Wacko stuff on number portability

You take a f**kwit story by the Latvian news agency LETA and you have one of the ingredients for a half-assed news story in a business daily I won't name because I'm not sure what the story is with mildly dissing (as they say in the hood) these folks.
Anyway, LETA triggers a minor newsroom panic by asserting that Latvia's arrangements for number portability means endusers will have to pay for the privilege. Nobody actually says that in the original piece and moreover, nobody actually tells me that either. In fact, they say that as things now stand, people officially know just about f**k all about how things will really look (one of the privileges of blogging is that you can rant, writing the way I might speak to someone about this in an informal manner).
My story started being written that it wasn't so that number portability costs would be passed to customers even if they were incurred by operators. In other words, LETA was writing bullshit. In truth, nobody really knew whether customers might have to pay, but there were strong factors the suggested they probably wouldn't.
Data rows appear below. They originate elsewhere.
Simulation summary

Calculations on tetragonal Ta₂NbC₃ [P4/nmm] with r2SCAN meta-GGA yield a phonon-limited basal-plane resistivity at 300 K of 19.18 micro-ohm cm, a phonon-induced electrical resistivity in the c direction at 300 K of 46.33 micro-ohm cm, an electron-phonon coupling constant λ of 0.824 and an electron mean free path λ (300 K) of 4.210 nm.
Calculations on trigonal WNbCSn [P3̄m1] with r2SCAN meta-GGA yield a phonon-limited basal-plane resistivity at 300 K of 36.21 micro-ohm cm, a phonon-induced electrical resistivity in the c direction at 300 K of 64.10 micro-ohm cm, an electron-phonon coupling constant λ of 0.868 and an electron mean free path λ (300 K) of 3.113 nm.
Calculations on rhombohedral Ta₂W₃Mo₂ [R3̄m] with r2SCAN meta-GGA yield a phonon-limited basal-plane resistivity at 300 K of 5.141 micro-ohm cm, a phonon-induced electrical resistivity in the c direction at 300 K of 6.432 micro-ohm cm, an electron-phonon coupling constant λ of 0.195 and an electron mean free path λ (300 K) of 20.82 nm.
Calculations on tetragonal Ta₂RhNiCu₂Al₂ [P4̄m2] (lattice parameters set to Hf₂RhNiCu₂Al₂ values) with DFT (PBEsol) yield a phonon-limited basal-plane resistivity at 300 K of 58.52 micro-ohm cm, a phonon-induced electrical resistivity in the c direction at 300 K of 67.25 micro-ohm cm, an electron-phonon coupling constant λ of 0.462 and an electron mean free path λ (300 K) of 3.714 nm.
Calculations on tetragonal LaLuH₄ [P4/mmm] ((1+1) SL) with r2SCAN meta-GGA yield a phonon-limited basal-plane resistivity at 300 K of 24.03 micro-ohm cm, a phonon-induced electrical resistivity in the c direction at 300 K of 24.37 micro-ohm cm, an electron-phonon coupling constant λ of 0.378 and an electron mean free path λ (300 K) of 9.548 nm.
Calculations on ZrNb5N6 [P-6m2] with r2SCAN meta-GGA yield a phonon-limited basal-plane resistivity at 300 K of 26.14 micro-ohm cm, a phonon-induced electrical resistivity in the c direction at 300 K of 39.62 micro-ohm cm, an electron-phonon coupling constant λ of 0.231 and an electron mean free path λ (300 K) of 10.85 nm.
Calculations on RuO2 [P42/mnm] with r2SCAN meta-GGA yield a phonon-limited basal-plane resistivity at 300 K of 30.11 micro-ohm cm, a phonon-induced electrical resistivity in the c direction at 300 K of 36.11 micro-ohm cm, an electron-phonon coupling constant λ of 0.620 and an electron mean free path λ (300 K) of 5.499 nm. Experimentally, RuO2 (P42/mnm) has a resistivity of 35 μΩ cm and a resistivity of 36 μΩ cm (along c, 295 K, AC four-probe).
With r2SCAN meta-GGA, we obtain for tetragonal MoCu₃ [P4/mmm] a phonon-limited basal-plane resistivity at 300 K of 7.645 micro-ohm cm, an electron-phonon coupling constant λ of 0.391 and an electron mean free path λ (300 K) of 11.05 nm.
With r2SCAN meta-GGA, we obtain for rhombohedral ZrW₂N₃ [R32] (lattice parameters set to TiW₂N₃ values) a phonon-limited basal-plane resistivity at 300 K of 24.90 micro-ohm cm, a phonon-induced electrical resistivity in the c direction at 300 K of 39.20 micro-ohm cm, an electron-phonon coupling constant λ of 0.558 and an electron mean free path λ (300 K) of 4.944 nm.
Calculations on hexagonal Si₂CGe [P6₃mc] (-1.5% biaxial strain parallel to (0001)) with r2SCAN meta-GGA yield a phonon-limited basal-plane resistivity at 300 K of 34.31 micro-ohm cm, a phonon-induced electrical resistivity in the c direction at 300 K of 71.91 micro-ohm cm, an electron-phonon coupling constant λ of 0.377 and an electron mean free path λ (300 K) of 7.349 nm.
With r2SCAN meta-GGA, we obtain for rhombohedral Sr₂AuAl [R3m] (lattice parameters set to Sr₂PdAl values) a phonon-limited basal-plane resistivity at 300 K of 31.95 micro-ohm cm, a phonon-induced electrical resistivity in the c direction at 300 K of 101.5 micro-ohm cm, an electron-phonon coupling constant λ of 0.503 and an electron mean free path λ (300 K) of 4.756 nm.
Calculations on tetragonal Y₂CdCu₃ [P4mm] with r2SCAN meta-GGA yield a phonon-limited basal-plane resistivity at 300 K of 17.25 micro-ohm cm, a phonon-induced electrical resistivity in the c direction at 300 K of 43.95 micro-ohm cm, an electron-phonon coupling constant λ of 0.253 and an electron mean free path λ (300 K) of 11.03 nm.
Calculations on tetragonal CaAg₂GeSi [I4mm] with r2SCAN meta-GGA yield a phonon-limited basal-plane resistivity at 300 K of 12.32 micro-ohm cm, a phonon-induced electrical resistivity in the c direction at 300 K of 7.666 micro-ohm cm, an electron-phonon coupling constant λ of 0.270 and an electron mean free path λ (300 K) of 15.50 nm.
With DFT (PBEsol), we obtain for hexagonal Ti₂ZrMoN₄ [P6̄m2] (remark: doubtful) a phonon-limited basal-plane resistivity at 300 K of 73.91 micro-ohm cm, a phonon-induced electrical resistivity in the c direction at 300 K of 498.2 micro-ohm cm, an electron-phonon coupling constant λ of 0.992 and an electron mean free path λ (300 K) of 1.317 nm.
With r2SCAN meta-GGA, we obtain for hexagonal TiAuIn [P6₃/mmc] (remark: doubtful: a missing or small moment may come from starting with too little spin, or none) a phonon-limited basal-plane resistivity at 300 K of 96.76 micro-ohm cm and a phonon-induced electrical resistivity in the c direction at 300 K of 25.23 micro-ohm cm.
Calculations on CaRhZn2 [R3m] (on the lattice of CaAgZn2) with r2SCAN meta-GGA yield a phonon-limited basal-plane resistivity at 300 K of 18.39 micro-ohm cm, a phonon-induced electrical resistivity in the c direction at 300 K of 58.08 micro-ohm cm, an electron-phonon coupling constant λ of 0.486 and an electron mean free path λ (300 K) of 6.432 nm.
With r2SCAN meta-GGA, we obtain for tetragonal SrAg₅Ga [I4̄m2] a phonon-limited basal-plane resistivity at 300 K of 23.74 micro-ohm cm, a phonon-induced electrical resistivity in the c direction at 300 K of 29.98 micro-ohm cm, an electron-phonon coupling constant λ of 0.478 and an electron mean free path λ (300 K) of 7.249 nm.
Calculations on Zr2In2N [R-3m] with r2SCAN meta-GGA yield a phonon-limited basal-plane resistivity at 300 K of 26.89 micro-ohm cm, a phonon-induced electrical resistivity in the c direction at 300 K of 55.20 micro-ohm cm, an electron-phonon coupling constant λ of 0.485 and an electron mean free path λ (300 K) of 5.746 nm.
With r2SCAN meta-GGA, we obtain for Zr4HfRu [P4/mmm] a phonon-limited basal-plane resistivity at 300 K of 30.55 micro-ohm cm, a phonon-induced electrical resistivity in the c direction at 300 K of 113.0 micro-ohm cm, an electron-phonon coupling constant λ of 0.677 and an electron mean free path λ (300 K) of 3.057 nm.
Calculations on SrScZn2Ga2 [P-3m1] (on the lattice of SrYZn2Ga2) with r2SCAN meta-GGA yield a phonon-limited basal-plane resistivity at 300 K of 25.32 micro-ohm cm, a phonon-induced electrical resistivity in the c direction at 300 K of 51.31 micro-ohm cm, an electron-phonon coupling constant λ of 0.374 and an electron mean free path λ (300 K) of 7.597 nm.
With r2SCAN meta-GGA, we obtain for BaRhAg2 [R3m] a phonon-limited basal-plane resistivity at 300 K of 8.802 micro-ohm cm, a phonon-induced electrical resistivity in the c direction at 300 K of 55.77 micro-ohm cm, an electron-phonon coupling constant λ of 0.194 and an electron mean free path λ (300 K) of 14.09 nm.
Calculations on hexagonal Ta₄AlC₂As [P6̄m2] with r2SCAN meta-GGA yield a phonon-limited basal-plane resistivity at 300 K of 15.56 micro-ohm cm, a phonon-induced electrical resistivity in the c direction at 300 K of 87.76 micro-ohm cm, an electron-phonon coupling constant λ of 0.415 and an electron mean free path λ (300 K) of 7.513 nm.
Calculations on rhombohedral Hf₂GaC [R3m] with r2SCAN meta-GGA yield a phonon-limited basal-plane resistivity at 300 K of 13.95 micro-ohm cm, a phonon-induced electrical resistivity in the c direction at 300 K of 115.8 micro-ohm cm, an electron-phonon coupling constant λ of 0.277 and an electron mean free path λ (300 K) of 11.00 nm.
Calculations on rhombohedral Nb₃Mo₃SnGe [R3] with DFT (PBEsol) yield a phonon-limited basal-plane resistivity at 300 K of 52.45 micro-ohm cm, a phonon-induced electrical resistivity in the c direction at 300 K of 50.03 micro-ohm cm, an electron-phonon coupling constant λ of 0.412 and an electron mean free path λ (300 K) of 4.186 nm.
Calculations on tetragonal CaYZn [I4mm] with r2SCAN meta-GGA yield a phonon-limited basal-plane resistivity at 300 K of 59.02 micro-ohm cm, a phonon-induced electrical resistivity in the c direction at 300 K of 51.52 micro-ohm cm, an electron-phonon coupling constant λ of 0.375 and an electron mean free path λ (300 K) of 3.780 nm.
Calculations on tetragonal Rh₂AgZn₃ [P4/mmm] with r2SCAN meta-GGA yield a phonon-limited basal-plane resistivity at 300 K of 5.416 micro-ohm cm, a phonon-induced electrical resistivity in the c direction at 300 K of 7.708 micro-ohm cm, an electron-phonon coupling constant λ of 0.143 and an electron mean free path λ (300 K) of 26.06 nm.
Calculations on Hf2V3NbN6 [P-6m2] (on the lattice of Hf2Ta3NbN6) with r2SCAN meta-GGA yield a phonon-limited basal-plane resistivity at 300 K of 58.68 micro-ohm cm, a phonon-induced electrical resistivity in the c direction at 300 K of 344.9 micro-ohm cm, an electron-phonon coupling constant λ of 0.496 and an electron mean free path λ (300 K) of 3.034 nm.
With DFT (PBEsol), we obtain for tetragonal Ti₃B₂ [P4/mbm] a phonon-limited basal-plane resistivity at 300 K of 41.40 micro-ohm cm, a phonon-induced electrical resistivity in the c direction at 300 K of 47.08 micro-ohm cm, an electron-phonon coupling constant λ of 0.696 and an electron mean free path λ (300 K) of 2.168 nm.
With r2SCAN meta-GGA, we obtain for TiVAs [P4/nmm] a phonon-limited basal-plane resistivity at 300 K of 29.70 micro-ohm cm, a phonon-induced electrical resistivity in the c direction at 300 K of 120.7 micro-ohm cm, an electron-phonon coupling constant λ of 0.431 and an electron mean free path λ (300 K) of 6.550 nm.
With r2SCAN meta-GGA, we obtain for hexagonal Ti₄Al₃ [P6/mmm] a phonon-limited basal-plane resistivity at 300 K of 32.04 micro-ohm cm, a phonon-induced electrical resistivity in the c direction at 300 K of 15.22 micro-ohm cm, an electron-phonon coupling constant λ of 0.249 and an electron mean free path λ (300 K) of 8.075 nm.
Calculations on tetragonal TaV [P4/mmm] ((3+3) SL) with r2SCAN meta-GGA yield a phonon-limited basal-plane resistivity at 300 K of 26.84 micro-ohm cm, a phonon-induced electrical resistivity in the c direction at 300 K of 51.08 micro-ohm cm, an electron-phonon coupling constant λ of 1.276 and an electron mean free path λ (300 K) of 1.899 nm. Experimentally, Ta0.5V0.5 (alloy, Im-3m) has an electron–phonon coupling constant of 0.558 (by McMillan's formula, McMillan formula).
Calculations on rhombohedral Au₂In₂SnSb [R3m] with r2SCAN meta-GGA yield a phonon-limited basal-plane resistivity at 300 K of 19.51 micro-ohm cm, a phonon-induced electrical resistivity in the c direction at 300 K of 22.46 micro-ohm cm, an electron-phonon coupling constant λ of 0.567 and an electron mean free path λ (300 K) of 7.849 nm.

Putting it so clearly didn't fly on the first try, so the piece was done with a twist that I'm mildly unhappy with. Then again, doesn't mean shit to those who don't read Latvian, and all the better :)...
Unofficially, it looks like the mobiles at least are going for some kind of independent organization to managed the database that knows whose number is where. That means there could be a variety of cost-sharing arrangements. Lattelekom, according to my sources, is pretty close to signing its arrangements with the small number of small fixed line operators that actually have anything going.
One idea that Lattelekom is mulling (and this would apply only to number portability within any of 26 domestic area code zones) is to package the charge for incoming customers (charged by their former operators) as a kind of fee for keeping an old familiar number while at the same time getting better tariffs, higher quality or whatever it was that made the customer want to switch. At the same time, it is also logical that number portability charges, if applied by the operator giving up the customer to the receiving operator, would also be absorbed by the latter simply as a cost of customer aquisition rather than passing it on to the customers.
It is even less likely that the mobiles would pass on charges, as they regularly put up substantial amounts for customer acquisition with such deals as subsidized phones. C'mon, no phone costa LVL 1 or LVL 19 wholesale. The operator is putting up LVL 20 just to get the subscriber signed up for whatever the minimum time is and hoping the revenues will soon make up for the wholesale cost of some mid-range Nokia or Samsung. So why should a number portability charge be passed on to the customer? At best, it will be diluted and hidden. Does anyone buy shoes on sale where the price tag says $75 for the shoes and $4.95 per buyer for the advertising campaign that announced the sale? No, those shoes are "was $ 99.95, now $ 79.95". Basta.
Even if charges were implemented, it doesn't look like people will rush to port their numbers like stampeded lemmings. Lattelekom doesn't see more that 2 % of its subscribers doing so(about 12 000), thought other sources see a double-digit percentage. However, those predicting stampede away from the incumbent (has anyone seen this elsewhere? 50 % was a guesstimate mentioned to me by one source forecasting what could happen to Lattelekom) are logically saying that the unit cost of portability will fall. If Lattelekom spends about LVL 1 million on its number portability platform, "better" to have 60 000 jump ship than 12 000.
One serious issue is whether the Latvian operators will have their act together by the time number portability must be implemented on December 1. That's when the Public Utilities Regulatory Board will start fining operators. The mobiles and Lattelekom say they will be in compliance.
We shall see. Off to Ericsson in the morning.

2 comments:

Juris Kaža said...

Actually, lame-ass blogger.com repeated the post. I now see it and the clone has been removed.

Anonymous said...

Actually, every time I read leta.lv (not often, when I'm in my university), I found some incorrect or unprecise information there.